I wanted to use the 'Salesforce/SFR-Embedding-Mistral' embedding model, but it is too large for the GPU partition I have access to. Therefore, I considered quantizing the model, but I couldn't find a pre-quantized version available.
When I attempted to quantize it using bitsandbytes, it tries to load the entire model onto the GPU, which resulted in the same error.
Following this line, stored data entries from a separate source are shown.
Simulation summary

r2SCAN meta-GGA run on BeGeSi₂₉N₄₀ [Pm] finished: cell volume per atom = 10.3 Å³ per atom
the study of adsorption in HSE06+D4 (starting from r2SCAN's structures) run on cubic GaN, (110) slab, slab: large (remark: at this coverage) finished: hydrogen adsorption energy E_ads at the HSE06-D4 level = -0.34 eV
r2SCAN meta-GGA run on titanium vanadium carbide (Ti₆V₇C₁₂) [R3̄] finished: net magnetic moment μ = 0.00 μB/atom
HSE06 hybrid DFT run on Ba₁₃In₁₄OSe₁₂ [Cm] finished: theoretical band gap = 0.00 eV
r2SCAN meta-GGA run on PrNi4Cd [F-43m] (remark: 4f moments left out) finished: max. atomic moment = 0.25 μ_B, μ_0M_s = 0.10 T, absolute DOS spin polarization at E_F = 47 %, energy of the lowest non-ferromagnetic order relative to the ferromagnetic state = 5 meV per magnetic atom
r2SCAN meta-GGA run on titanium selenide (Ti₅Se₄) [I4/m], (110) slab finished: NH₃ adsorption energy ΔE_ads in the molecular state from r2SCAN = -0.99 eV
HSE06 hybrid DFT run on tin vanadium oxide (Sn₃V₄O₁₆) [C2/m] finished: theoretical E_g^dir = 2.35 eV, theoretical band gap with SOC = 2.16 eV
r2SCAN+rVV10 run on yttrium bismuth scandium oxide (YBi₂ScO₈) [P2/c] finished: cell volume per atom = 13.0 Å³ per atom
r2SCAN meta-GGA run on calcium tin fluoride (CaSn₃F₁₂) [P1̄] finished: shear modulus = 11 GPa, elastic modulus (E) = 25 GPa
r2SCAN meta-GGA run on Cs₂Ga₂O(BO₃)₂ [P321] finished: cell volume per atom = 16.4 Å³ per atom; vs observed: Cs2Ga2O(BO3)2 (P21/c): volume 16.25 Å³/atom (295 K, diffraction)
r2SCAN meta-GGA run on scandium nickel arsenide (ScNiAs) [Pnma] finished: ΔE_f = -1.09 eV atom⁻¹
r2SCAN meta-GGA run on Y₂NH₃ [Pn3̄m] finished: shear modulus = 68 GPa, elastic modulus (E) = 167 GPa
r2SCAN+rVV10 run on barium tin arsenide (BaSnAs₂) [I4/mcm] finished: density ρ = 6.00 g/cm3, formation energy ΔE_cp relative to the most competing phases = 1 meV atom⁻¹, cohesive energy per atom = 3.75 eV atom⁻¹
r2SCAN meta-GGA run on lutetium niobium oxide (LuNb₃O₆) [P6₃/mcm] finished: cell volume per atom = 12.5 Å³ per atom
the study of adsorption in BEEF-vdW (on RPBE's structures) run on fcc Pt, (111) slab finished: Bayesian error estimate σ for the adsorption energy of hydrogen (BEEF-vdW) = 0.13 eV, BEEF-vdW ensemble spread in ΔE_ads(CO) = 0.24 eV, Bayesian error estimate (BEEF-vdW) for the difference in hydrogen and CO adsorption energies = 0.15 eV
r2SCAN meta-GGA run on lithium vanadium phosphide (LiVP) [P4/nmm] finished: net magnetic moment μ = 0.00 μB/atom
r2SCAN+rVV10 run on NbSeS [P321] finished: sliding energy barrier = 0.22 meV Å⁻², sliding energy barrier (higher value if there are two interlayer gaps) = 0.22 meV Å⁻²
r2SCAN meta-GGA run on thallium sulfide (Tl₂S) [P6₃/mmc] finished: ΔE_f = -0.43 eV atom⁻¹; vs observed: Tl2S (R-3): formation enthalpy -22.7 kcal/mol (298 K)
r2SCAN+U run on iron titanium tin oxide (FeTi₄Sn₃O₁₆) [C2/m] finished: ΔE_f = -2.52 eV atom⁻¹
r2SCAN meta-GGA run on calcium zinc carbide (Ca₃ZnC) [Pm3̄m] finished: density ρ = 2.55 g/cm3, formation energy ΔE_cp relative to the most competing phases = 296 meV atom⁻¹, cohesive energy per atom = 2.97 eV atom⁻¹, N(E_F) = 0.62 per eV per atom
r2SCAN+rVV10 run on CsNaSr₂Ru₆As₆ [P4mm] finished: weighted surface energy of the Wulff shape = 0.39 J m⁻², largest {hkl} Wulff area fraction = 80 %, equilibrium crystal shape (ECS) flatness = 8.06, elongation of the equilibrium crystal habit = 1, sphericity (Wulff construction) = 0.50
r2SCAN meta-GGA run on SnSi₂₃O₄₈ [Cmmm] finished: density ρ = 4.44 g/cm3, formation energy ΔE_cp relative to the most competing phases = 165 meV atom⁻¹, cohesive energy per atom = 6.24 eV atom⁻¹
r2SCAN meta-GGA run on HfCo₃ intermetallic [Pm3̄m] finished: max. atomic moment = 1.21 μ_B, μ_0M_s = 0.64 T, absolute DOS spin polarization at E_F = 94 %; vs observed: HfCo3 (C15, Fd-3m): saturation moment per atom 0.09 μB
HSE06 hybrid DFT run on GeO₂ [Pbca] finished: net magnetic moment μ = 0.00 μB/atom
HSE06 hybrid DFT run on MgZnPBr [Pna2₁] finished: theoretical band gap = 3.65 eV
PBEsol ΔSCF, scaled to measurement run on γ-Ca₂SiO₄ [Pnma], site: Ca2 finished: estimated energy of the first Ce³⁺ 4f–5d absorption band = 3.35 eV
r2SCAN meta-GGA run on lead aluminum tantalum oxide (Pb₂AlTaO₆) [Fm3̄m] finished: net magnetic moment μ = 0.00 μB/atom
r2SCAN+rVV10 run on VO(AsO₄) [P4/n] finished: shear modulus = 46 GPa, elastic modulus (E) = 107 GPa
r2SCAN meta-GGA run on manganese silicide (MnSi) [Pnma], (010) slab finished: γ_surf = 1.62 J m⁻²
r2SCAN+rVV10 run on Al2TeS2 [I41md] finished: cell volume per atom = 25.2 Å³ per atom
r2SCAN meta-GGA run on Gd₄SiO₄(AsO₄)₃ [P4̄m2] (remark: the magnetic order is undecided) finished: net magnetic moment μ = 0.04 μB/atom
HSE06+D3 run on LiAl₂SbTe₂ [I4̄m2] finished: cell volume per atom = 28.0 Å³ per atom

model = AutoModel.from_pretrained(
'Salesforce/SFR-Embedding-Mistral',
trust_remote_code=True,
device_map='auto',
torch_dtype=torch.bfloat16,
quantization_config=BitsAndBytesConfig(
load_in_4bit=True,
bnb_4bit_use_double_quant=True,
bnb_4bit_quant_type="nf4",
bnb_4bit_compute_dtype=torch.bfloat16
)
)
Then, I tried to load the model onto the CPU first and then quantize it before moving the quantized model to the GPU:
model.to('cpu')
if torch.cuda.is_available():
model.to('cuda')
However, bitsandbytes does not support changing devices for quantized models:
ValueError: `.to` is not supported for `4-bit` or `8-bit` bitsandbytes models. Please use the model as it is, since the model has already been set to the correct devices and cast to the correct `dtype`.
The solutions I found, such as this GitHub issue and this blog post, were not helpful or are outdated.